Stocks like Nvidia and Microsoft — leaders in the AI space — have alone contributed to about 43% of the index’s gains.
It is for good reason. Some expect AI to revolutionize the global economy and boost profit margins, and firms like Morgan Stanley and Goldman Sachs say AI could have more legs than “fads” like crypto and could boost the world’s GDP significantly.
But the size and scope of AI’s eventual role in society remains unknown, and investors should take a more cautious approach to the technology, especially as a recession looms, says Lauren Goodwin, economist and portfolio strategist at New York Life Investments. Goodwin sees a recession unfolding potentially later this year as the Federal Reserve’s rate hikes continue to work their way into the economy. She therefore sees a downturn in the broader stock market as likely.
“The excitement about generative AI has distracted investors from the possible risks of a looming recession,” Goodwin said in a note on Tuesday. “Artificial intelligence has been hyped as a game-changer, but its true impact is still uncertain.”
Nevertheless, Goodwin still sees the value in gaining exposure to the space. In the note, she shared three tips for investing in AI stocks in a sensible way.
3 ways to invest in AI stocks sensibly
The first is to invest in the technology thematically and diversify your investment in the space across a number of stocks.
“The direct winners from AI technology may not be known yet. A diversified or thematic approach is likely appropriate to give investors a potentially greater chance of success,” she said. “From a US value equity base, profitable tech may be an important add.”
Some exchange-traded funds that offer diversified exposure to AI include the First Trust Nasdaq Artificial Intelligence and Robotics ETF (ROBT); the ROBO Global Artificial Intelligence ETF (THNQ); and the iShares Robotics and Artificial Intelligence Multisector ETF (IRBO).
Second, she said to focus on quality companies with strong cash flows.

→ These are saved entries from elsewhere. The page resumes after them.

Relaxed structures: PtPd4

Films of PtPd4 with (110) faces were cut to different thicknesses. Each has the bulk's composition, and bare surfaces. Indices refer to the conventional cell of the ordered crystal (I4/m). On the cubic axes of the simpler crystal in which Pd and Pt aren't told apart, (110) is of the type {210}. The in-plane lattice was held at the bulk's, and all atoms relaxed.

PtPd4 (I4/m), relaxed in r2SCAN:
{"group": "I4/m", "cell": {"a": 6.189, "c": 3.906}, "sites": [["Pd", "8h", 0.0999, 0.7012, 0.5], ["Pt", "2a", 0, 0, 0]]}

PtPd4 (I4/m), relaxed in PBEsol:
{"group": "I4/m", "cell": {"a": 6.138, "c": 3.88}, "sites": [["Pd", "8h", 0.1, 0.7009, 0.5], ["Pt", "2a", 0, 0, 0]]}

The (110) surface of PtPd4 (I4/m), 4.3 Å film, relaxed in r2SCAN:
5
Lattice="3.9065 0 0 -1.9533 4.3761 0 0 0 16.4644" pbc="T T F"
Pd 1.953 3.569 6.625
Pd 0 1.808 7.32
Pt 1.953 0 8.232
Pd 1.953 2.568 9.145
Pd 0 0.807 9.839

The (110) surface of PtPd4 (I4/m), 4.3 Å film, relaxed in PBEsol:
5
Lattice="3.8815 0 0 -1.9407 4.3393 0 0 0 16.4644" pbc="T T F"
Pd 1.941 3.519 6.63
Pd 0 1.778 7.334
Pt 1.941 0 8.232
Pd 1.941 2.561 9.13
Pd 0 0.821 9.834

The (110) surface of PtPd4 (I4/m), 8.7 Å film, relaxed in r2SCAN:
10
Lattice="3.9065 0 0 -1.9533 4.3761 0 0 0 20.8049" pbc="T T F"
Pd 1.953 3.589 6.598
Pd 0 1.846 7.331
Pt 1.953 0.1 8.172
Pd 1.953 2.658 9.12
Pd 0 0.864 9.948
Pd 0 3.512 10.857
Pd 1.953 1.718 11.685
Pt 1.953 4.276 12.633
Pd 0 2.531 13.474
Pd 1.953 0.787 14.207

The (110) surface of PtPd4 (I4/m), 8.7 Å film, relaxed in PBEsol:
10
Lattice="3.8815 0 0 -1.9407 4.3393 0 0 0 20.8049" pbc="T T F"
Pd 1.941 3.528 6.628
Pd 0 1.804 7.363
Pt 1.941 0.078 8.189
Pd 1.941 2.624 9.13
Pd 0 0.855 9.958
Pd 0 3.484 10.847
Pd 1.941 1.715 11.675
Pt 1.941 4.262 12.616
Pd 0 2.535 13.442
Pd 1.941 0.812 14.177

The (110) surface of PtPd4 (I4/m), 13.0 Å film, relaxed in r2SCAN:
15
Lattice="3.9065 0 0 -1.9533 4.3761 0 0 0 25.1453" pbc="T T F"
Pd 1.953 3.573 6.582
Pd 0 1.827 7.318
Pt 1.953 0.086 8.157
Pd 1.953 2.661 9.103
Pd 0 0.881 9.933
Pd 0 3.527 10.839
Pd 1.953 1.76 11.694
Pt 0 0 12.573
Pd 0 2.616 13.451
Pd 1.953 0.849 14.306
Pd 1.953 3.495 15.212
Pd 0 1.716 16.042
Pt 0 4.29 16.989
Pd 1.953 2.549 17.827
Pd 0 0.803 18.564

The (110) surface of PtPd4 (I4/m), 13.0 Å film, relaxed in PBEsol:
15
Lattice="3.8815 0 0 -1.9407 4.3393 0 0 0 25.1453" pbc="T T F"
Pd 1.941 3.512 6.631
Pd 0 1.784 7.369
Pt 1.941 0.062 8.194
Pd 1.941 2.62 9.132
Pd 0 0.863 9.961
Pd 0 3.487 10.849
Pd 1.941 1.741 11.703
Pt 0 0 12.573
Pd 0 2.598 13.442
Pd 1.941 0.852 14.297
Pd 1.941 3.476 15.184
Pd 0 1.719 16.014
Pt 0 4.277 16.952
Pd 1.941 2.555 17.776
Pd 0 0.827 18.514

Right now, that’s especially important as recessionary pressures creep up, she told Insider.
“Investors looking to leverage AI trends should consider businesses – both large and small – that have demonstrated cash flow and quality, given the risks that would be inherent to lower quality or cash flow-negative companies in this late phase of the economic cycle,” she said in an email.
Finally, Goodwin recommended looking at industries that AI will rely on to scale up.

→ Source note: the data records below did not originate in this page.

Relaxed structures: InBSb2

Biaxial strain was applied to InBSb2 in the (11-20) plane. Positive strain is tensile. Indices refer to the conventional cell of the ordered crystal (P3m1). The atoms and the rest of the lattice relaxed, so that the only stress is the imposed one.

InBSb2 (P3m1), -1.6% biaxial strain in the (11-20) plane, relaxed in PBEsol (VASP):
{"group": "Cm", "cell": {"a": 6.896, "b": 4.129, "c": 7.028, "beta": 90.0}, "sites": [["B", "2a", 0.0002, 0, 0.5003], ["In", "2a", 0.1645, 0.5, 0.0166], ["Sb", "2a", 0.0051, 0, 0.823], ["Sb", "2a", 0.1635, 0.5, 0.4102]]}

InBSb2 (P3m1), -0.8% biaxial strain in the (11-20) plane, relaxed in PBEsol (VASP):
{"group": "Cm", "cell": {"a": 6.952, "b": 4.087, "c": 7.085, "beta": 90.0}, "sites": [["B", "2a", 0.0006, 0, 0.5012], ["In", "2a", 0.165, 0.5, 0.0169], ["Sb", "2a", 0.002, 0, 0.8224], ["Sb", "2a", 0.1658, 0.5, 0.4095]]}

InBSb2 (P3m1), +0.8% biaxial strain in the (11-20) plane, relaxed in PBEsol (VASP):
{"group": "Cm", "cell": {"a": 7.064, "b": 4.01, "c": 7.199, "beta": 90.0}, "sites": [["B", "2a", 0.0007, 0, 0.4975], ["In", "2a", 0.3315, 0, 0.9822], ["Sb", "2a", 0.0014, 0, 0.1795], ["Sb", "2a", 0.3331, 0, 0.5908]]}

InBSb2 (P3m1), +1.6% biaxial strain in the (11-20) plane, relaxed in PBEsol (VASP):
{"group": "Cm", "cell": {"a": 7.12, "b": 3.978, "c": 7.257, "beta": 90.0}, "sites": [["B", "2a", 0.0013, 0, 0.497], ["In", "2a", 0.3297, 0, 0.9818], ["Sb", "2a", 0.0026, 0, 0.1805], ["Sb", "2a", 0.3331, 0, 0.5907]]}

InBSb2 (P3m1), +1.6% biaxial strain in the (11-20) plane, other dimensions held, relaxed in PBEsol (VASP):
{"group": "Cm", "cell": {"a": 7.12, "b": 4.046, "c": 7.257, "beta": 90.0}, "sites": [["B", "2a", 0.0003, 0, 0.4965], ["In", "2a", 0.3319, 0, 0.9835], ["Sb", "2a", 0.0015, 0, 0.1791], ["Sb", "2a", 0.3329, 0, 0.5909]]}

“If you had known that the automobile would be a disruptive innovation, you may not have known which car companies would be the first winners, but you would have known that their success would require rubber for tires, roads, and other support infrastructure,” Goodwin said.
She continued: “We believe the same is true for the proliferation of the next generation of innovative technology, from 5G rollout to generative AI. Companies providing digital infrastructure, communications infrastructure, processing power, data centers, cyber security, and the materials to build each of these components are likely to be critical to the economy of the future.”
Investors can gain diversified exposure to the above industries through funds like the Global X Data Center REITs & Digital Infrastructure ETF (VPN); the WisdomTree Cloud Computing Fund (WCLD); and the Global X Cybersecurity ETF (BUG).